Your argument collapses the moment you pretend draft position determines greatness, because if that were true, Tom Brady would have been irrelevant, Patrick Mahomes would not be better than Mitch Trubisky, and half the league’s best players would not even exist. Matthew Stafford spent 12 years in Detroit dealing with bad ownership, constant coaching turnover, weak defenses, inconsistent offensive lines, no run game, and almost zero depth outside of Calvin Johnson, yet still put up elite numbers and elevated multiple average receivers into career best seasons. And when you cherry pick his 2021 interceptions, you conveniently ignore that he threw for 4,886 yards, 41 touchdowns, a 102.9 passer rating, finished top three in yards and touchdowns, then followed it up in the playoffs with 1,188 yards, 9 touchdowns, and only 2 interceptions, including clutch wins over Tampa, San Francisco, and Cincinnati and the game winning Super Bowl drive with no run game and no OBJ. That is not winning in spite of him, that is winning because of him.

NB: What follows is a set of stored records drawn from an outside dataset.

First-principles data

Crystal & Space group & Theory & Result & observed \\
\hline
LaRbS2 & R-3m, rhombohedral & optB88-vdW & average volume per atom 30.8 Å^3/atom & volume = 30.54 Å³/atom (293 K, diffraction) \\
alpha-Ti & P63/mmc & rSCAN & DOS within ~0.2 eV of EF 0.874 states/eV per atom; mean Fermi velocity ⟨vF⟩ 3.234 10⁵ m/s & - \\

DFT results

[the study of a defect (r²SCAN, against HSE06's band edges)] VAl2CuN4 [Pmn2_1], Be substituting for Al: formation energy of the defect with the Fermi level at mid-gap, under growth conditions that favour it = 0.25 eV
[the study of a defect (r²SCAN, against HSE06's band edges)] ZnMg3O4 [Pm-3m], Li substituting for Mg: formation energy of the defect with the Fermi level at mid-gap, under growth conditions that favour it = -0.62 eV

{"compound": "HCoO2", "space_group": "R-3m", "system": "neutral H vacancy, 64-atom cell", "method": "r2SCAN+rVV10", "remark": "doubtful: the cell's symmetry or starting geometry may have kept it from a lower structure", "largest spin moment on one atom [μB]": 0.158}
{"compound": "trigonal rubidium mercury bismuth bromide RbHgBiBr6", "space_group": "P312, trigonal", "system": "neutral Ar interstitial defect, 27-atom cell, from the pure elements", "method": "SCAN+rVV10", "remark": "doubtful: it includes the strain energy of another functional's geometry", "formation energy [eV]": 0.25}
{"compound": "MgBeSn2As4", "space_group": "I-4", "system": "(100) surface, 8.7 Å film", "method": "r2SCAN+D3(BJ)", "theoretical band gap [eV]": 0.81}
{"compound": "orthorhombic intermetallic Rh4Ni", "space_group": "Immm, orthorhombic", "system": "(001) face, 6.6 Å film", "method": "DFT-HSE06", "remark": "doubtful", "work function [eV]": 4.79}
{"compound": "orthorhombic mercury zinc sulfide Hg2ZnS3", "space_group": "Cmc21, orthorhombic", "method": "rMS-RPBEl", "hole mass (harmonic mean over directions) [m_e]": 0.190}
{"compound": "orthorhombic tantalum nickel phosphide TaNiP", "space_group": "Pnma, orthorhombic", "system": "(100) face, 12.1 Å film", "method": "DFT-HSE06", "work function [eV]": 5.04}
{"compound": "tetragonal cesium silver bromide CsAgBr2", "space_group": "P4/nmm, tetragonal", "method": "GW (G0W0@PBEsol)", "theoretical band gap [eV]": 3.12}
{"compound": "rhombohedral tantalum chromium oxide Ta2Cr2O11", "space_group": "R-3m, rhombohedral", "system": "sheet, 1 layer", "method": "r2SCAN+rVV10", "ionization energy [eV]": 8.71}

Computed values

| Crystal | Space group | Functional | Remark | Result | measured |
|---|---|---|---|---|---|
| AlHfTi | P$\bar{3}$m1 | r2SCAN meta-GGA | - | largest atomic moment 1.29 μB; magnetisation 0.17 T; size of the spin polarisation at Fermi level 4 %; lead of parallel spins over the best other order 33 meV per magnetic atom | - |
| ErGeTi | P4/nmm | r2SCAN meta-GGA | 4f moments left out | largest atomic moment 0.72 μB; magnetisation 0.09 T; size of the spin polarisation at Fermi level 33 %; lead of parallel spins over the best other order 5 meV per magnetic atom | ordered moment 8.6 μB (for Er, 2 K, neutron powder diffraction), saturation moment per atom 2.767 μB (polycrystal, in a saturating field, 2 K, magnetisation isotherm up to 7 T) |
| Br$_2$OY$_2$ | C2/m | r²SCAN+rVV10 | the magnetic order is undecided | largest atomic moment 0.12 μB; magnetisation 0.09 T; size of the spin polarisation at Fermi level 13 % | - |
| HfMoO$_4$ | Cmmm | r2SCAN meta-GGA | the magnetic order is undecided | largest atomic moment 1.16 μB; magnetisation 0.32 T; lead of parallel spins over the best other order 2 meV per magnetic atom | - |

First-principles data

CsTbZnSe3 (space group Cmcm); r2SCAN+rVV10 and r2SCAN; frequency of the most intense IR-active phonon: 128 cm-1; integrated intensity of the strongest infrared absorption band: 351 km/mol; IR intensity summed over all modes: 1000 km/mol; highest polar LO phonon frequency: 245 cm-1
ZrS2 (space group P63mc); r2SCAN+rVV10; hull distance: 0.0 meV per atom; cohesive energy per atom: 5.84 eV atom⁻¹; theoretical density: 3.72 g cm⁻³ [lab value: ZrS2 (P-3m1): cohesive energy 5.98 eV per atom (heats of formation); ZrS2 (hexagonal, P-3m1): density 3.82 g/cm³ (298 K)]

DFT results

Crystal & Space group & System & Functional & Result \\
\hline
CoCu (11-20) & P-6m2 & 8.6 Å thin film & optB86b-vdW & D(E) averaged from about 0.2 eV below to about 0.2 eV above EF 1.081 states/eV per atom; highest spin moment of any atom 1.741 μB \\
Al2SeS & R3m & sheet, 3 layers & HSE06@PBE & calculated bandgap energy 2.25 eV \\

Task: estimate the DFT (r2SCAN) result for Sc3Au4C (space group Immm).
Answer: volume per atom 18 Å^3/atom

Task: estimate the DFT (r2SCAN) result for tetragonal SrAu<sub>2</sub>Si<sub>2</sub> (space group I4/mmm).
Answer: volume per atom 20 Å^3/atom
When it is measured, the volume is 19.36 Å³/atom (diffraction).

Q: What does r2SCAN+U give for monoclinic Li<sub>4</sub>CoSnO<sub>6</sub> (space group C2)?
A: The volume per atom is 9 Å^3/atom.

Q: What does DFT (r2SCAN) give for rhombohedral K<sub>2</sub>Ni<sub>3</sub>Te<sub>4</sub> (space group R-3m)?
A: The volume per atom is 30 Å^3/atom.

Q: What does DFT (r2SCAN) give for cubic GdNiAs (space group F-43m)?
A: The volume per atom is 19 Å^3/atom.

Task: estimate the r2SCAN+rVV10 result for orthorhombic CsMn<sub>2</sub>AsS (space group Cmmm).
Answer: volume per atom 25 Å^3/atom

Task: estimate the r2SCANh result for AgCoSeCl (space group I212121).
Answer: volume per atom 25 Å^3/atom

Task: estimate the DFT (r2SCAN) result for orthorhombic Pt<sub>7</sub>ZnSi (space group Amm2).
Answer: volume per atom 15 Å^3/atom

Q: What does DFT (r2SCAN) give for monoclinic KCuCr<sub>2</sub>S<sub>4</sub> (space group C2)?
A: The volume per atom is 18 Å^3/atom.

Q: What does DFT (r2SCAN) give for tetragonal NaLaAu<sub>4</sub>O<sub>8</sub> (space group I-4)?
A: The volume per atom is 14 Å^3/atom.

Task: estimate the hybrid DFT (HSE06) result for tetragonal NaLi<sub>2</sub>NbO<sub>4</sub> (space group I-42m).
Answer: volume per atom 12 Å^3/atom

Task: estimate the DFT (PBE) result for LuOBr (space group R-3m).
Answer: volume per atom 22 Å^3/atom
Experimentally, LuOBr (P4/nmm) has a volume of 19.73 Å³/atom (293 K, diffraction).

Q: What does DFT (r2SCAN) give for monoclinic LiRh<sub>2</sub>AsO<sub>6</sub> (space group C2/m)?
A: The volume per atom is 11 Å^3/atom.

Q: What does r2SCAN+U give for rhombohedral FeSn(BO<sub>3</sub>)<sub>2</sub> (space group R-3)?
A: The volume per atom is 10 Å^3/atom.

Task: estimate the hybrid DFT (HSE06) result for tetragonal Ag<sub>2</sub>BaSnS<sub>4</sub> (space group I-42m).
Answer: volume per atom 25 Å^3/atom
Experiment gives Ag2BaSnS4 (I222) a volume of 24.78 Å³/atom (diffraction).

Task: estimate the DFT (r2SCAN) result for orthorhombic Mo<sub>2</sub>PdB<sub>3</sub> (space group Cmcm).
Answer: volume per atom 10 Å^3/atom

Meanwhile, Dak Prescott has spent his entire career behind elite offensive lines, with dominant running backs, stacked receivers, a weak division, and still has not reached a Conference Title game or Super Bowl or delivered consistently in big playoff moments.
Saying Stafford needed help is meaningless, because every champion quarterback had help, and no Rams quarterback won before him even with Aaron Donald anchoring the defense. Football is a team sport, not tennis, and pretending Stafford was supposed to overcome a dysfunctional franchise by himself is just moving the goalposts.
The reality is simple: Stafford carried broken rosters for over a decade and still produced like an elite quarterback, then immediately won when he finally joined a competent organization, while Dak has had every advantage imaginable and still keeps falling short, so if anyone failed to elevate, the evidence points in one direction, and it is not Stafford.